Likewise, human beings loop infinitely and perform I/O. Which more-or-less gives away half my mathematical sketch of how we solve the problem!
They match the neat analogy of Turing machines that start with possibly infinitely many non-blank squares on their tapes. All the obvious things you might like to know are still undecidable. Is this machine guaranteed to eventually read every item of its input? Is there any input that will drive the machine into a certain one of its states? Will the machine ever write a given finite string? Will it eventually have written every finite prefix of a given infinite string? Will it ever halt? These are all straightforwardly reducible to the standard halting problem.
Or perhaps you would add to the model an environment that responds to what the machine does. In that case, represent the environment by an oracle (not necessarily a computable one), and define some turn-taking mechanism for the machine to ask questions and receive answers. All of the interesting questions remain undecidable.
I agree with this:
and with this:
However, I don’t see how you are going to be able to use these facts to solve the halting problem. I’m guessing that, rather than statically examining the Turing machine, you will execute it for some period of time and study the execution, and after some finite amount of time, you expect to be able to correctly state whether or not the machine will halt. Is that the basic idea?
Basically, yes. “Halting Empiricism”, you could call it. The issue is precisely that you can’t do empirical reasoning via deduction from a fixed axiom set (ie: a fixed, finite program
halts x : program -> boolean
). You need to do it by inductive reasoning, instead.What is inductive reasoning? Bayesian updating? Or something else?
My reply to you is the same as my reply to g_pepper: it’s easier for me to just do my background research, double-check everything, and eventually publish the full formalism than it is to explain all the details in a blog comment.
You are also correct to note that whatever combination of machine, person, input tape, and empirical data I provide, the X Machine can never solve the Halting Problem for the X Machine. The real math involved in my thinking here involves demonstrating the existence of an ordering: there should exist a sense in which some machines are “smaller” than others, and A can solve B’s halting problem when A is “strictly larger” than B, possibly strictly larger by some necessary amount.
(Of course, this already holds if A has an nth-level Turing Oracle, B has an mth-level Turing Oracle, and n > m, but that’s trivial from the definition of an oracle. I’m thinking of something that actually concerns physically realizable machines.)
Like I said: trying to go into extensive detail via blog comment will do nothing but confusingly unpack my intuitions about the problem, increasing net confusion. The proper thing to do is formalize, and that’s going to take a bunch of time.
This is interesting. Do you have an outline of how a person would go about determining whether a Turing machine will halt? If so, I would be interested in seeing it. Alternatively, if you have a more detailed argument as to why a person will be able to determine whether an arbitrary Turing machine will halt, even if that argument does not contain the details of how the person would proceed, I would be interested in seeing that.

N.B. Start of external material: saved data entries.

LiAlPI [P6$_3$mc], -1% equibiaxial strain in (0001); PET-MAD-S 1.6 (machine-learned potential); energy relative to the unstrained cell: 0.959 meV/atom; mean in-plane stress, positive in tension: -0.554 GPa
ordered In$_{0.4}$Ga$_{0.4}$Al$_{0.2}$P [R3m]; PET-OMat-S (machine-learned potential); volume: 23.0 Å³ per atom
Simulation summary

1. tetragonal NSc2 (I41/amd, tetragonal): r2SCAN-L (remark: doubtful: it includes the strain energy of another functional's geometry) formation energy -1.36 eV per atom
2. orthorhombic Fe2GdMn2Si4Y (C222, orthorhombic): DFT-PBEsol volume 14.9 Å³ per atom
3. ZrSiO4 (I41/amd), +2% biaxial strain in the (110) plane: DFT-PBEsol energy relative to the unstrained cell 8.106 meV/atom, mean in-plane stress, positive in tension 6.075 GPa
4. Rb2HfBr6 (Fm-3m), on the lattice of Rb2HfCl6: AM05 computed smallest direct gap 3.014 eV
crystal & space group & method & result \\
\hline
orthorhombic AsCaSbSrZn & Cmc2$_{1}$, No. 36 & r2SCAN+rVV10 & As 4s orbital occupancy per atom 1.8; arsenic 4s band centre (filled states only, valence band top at zero) -10.56 eV; As 4p orbital occupancy per atom 4.8; arsenic 4p band centre (filled states only, valence band top at zero) -2.22 eV \\
orthorhombic Ba$_{2}$In$_{6}$PdRh & Immm, No. 71 & DFT-r2SCAN & Ba 5p orbital occupancy per atom 5.9; barycentre of the filled part of the Ba 5p band referenced to the Fermi energy -14.41 eV; Rh 4d orbital occupancy per atom 8.5; barycentre of the filled part of the Rh 4d band referenced to the Fermi energy -2.88 eV; Pd 4d orbital occupancy per atom 9.3; barycentre of the filled part of the Pd 4d band referenced to the Fermi energy -4.07 eV \\
rhombohedral As$_{3}$Mn$_{2}$ & R$\bar{3}$c, No. 167 & DFT-r2SCAN & magnetic moment per atom 0.00 μB per atom \\
orthorhombic Ir$_{6}$Mg$_{5}$Nb & Immm, No. 71 & DFT-r2SCAN & N_4d(E$_{F}$) of Nb in states/(eV·Nb atom) 0.40; N_5d(E$_{F}$) of Ir in states/(eV·Ir atom) 0.34 \\
monoclinic AcC$_{2}$LiO$_{6}$ & C2/c, No. 15 & DFT-HSE06 & calculated smallest direct band-gap energy E$_{g}$,dir 7.26 eV; calculated E$_{g}$^SOC 7.19 eV; calculated spin-orbit-corrected direct band-gap energy 7.24 eV \\
tetragonal GeScTb & I4/mmm, No. 139 & DFT-r2SCAN & small-sphere absorption in water over the 400–700 nm range 16 μm²/μm³; small-sphere absorption in water over the 700–1350 nm range 4.7 μm²/μm³ \\
Sc3Ir5B2 & P4/mbm & DFT-r2SCAN & bulk modulus K 225 GPa \\
orthorhombic Al$_{2}$Ni$_{3}$ & Fdd2, No. 43 & DFT-r2SCAN & N_3d(E$_{F}$) of Ni in states/(eV·Ni atom) 0.56; N_3p(E$_{F}$) of Al in states/(eV·Al atom) 0.27 \\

Or, are you just making the argument that an intelligent person ought to be able in every case to use some combination of inductive reasoning, creativity, mathematical intuition, etc., to correctly determine whether or not a Turing machine will halt?
My reply to you is the same as my reply to Richard Kennaway: it’s easier for me to just do my background research, double-check everything, and eventually publish the full formalism than it is to explain all the details in a blog comment.
Fair enough. I am looking forward to seeing the formalism!
It’s possible to compute whether each machine halts using an inductive Turing machine like this:
Is this what you meant? If so, I’m not sure what this has to do with observing loops.
When you say that every nonhalting Turing machine has some kind of loop, do you mean the kind of loop that many halting Turing machines also contain?
No, I mean precisely the fact that it doesn’t halt. You can think of it as an infinitely growing recursion if that helps, but what’s in question is really precisely the nonhalting behavior.
I’m going to make a Discussion post about the matter, since Luke wants me to share the whole informal shpiel on the subject.
It is possible to make a Turing machine that returns “HALT”, “RUNS FOREVER” or “UNSURE” and is never wrong. If the universe as we know it runs on quantum mechanics, it should be possible to simulate a mathematician in a box with unlimited data storage and time, using a finite Turing machine. This would imply the existence of some problem that would leave the mathematician stuck forever. There are plenty of Turing machines where we have no Idea if they halt. If you describe the quantum state of the observable universe to plank length resolution, what part of humans supposedly infinite minds is not described in these 2^2^100 bits of information?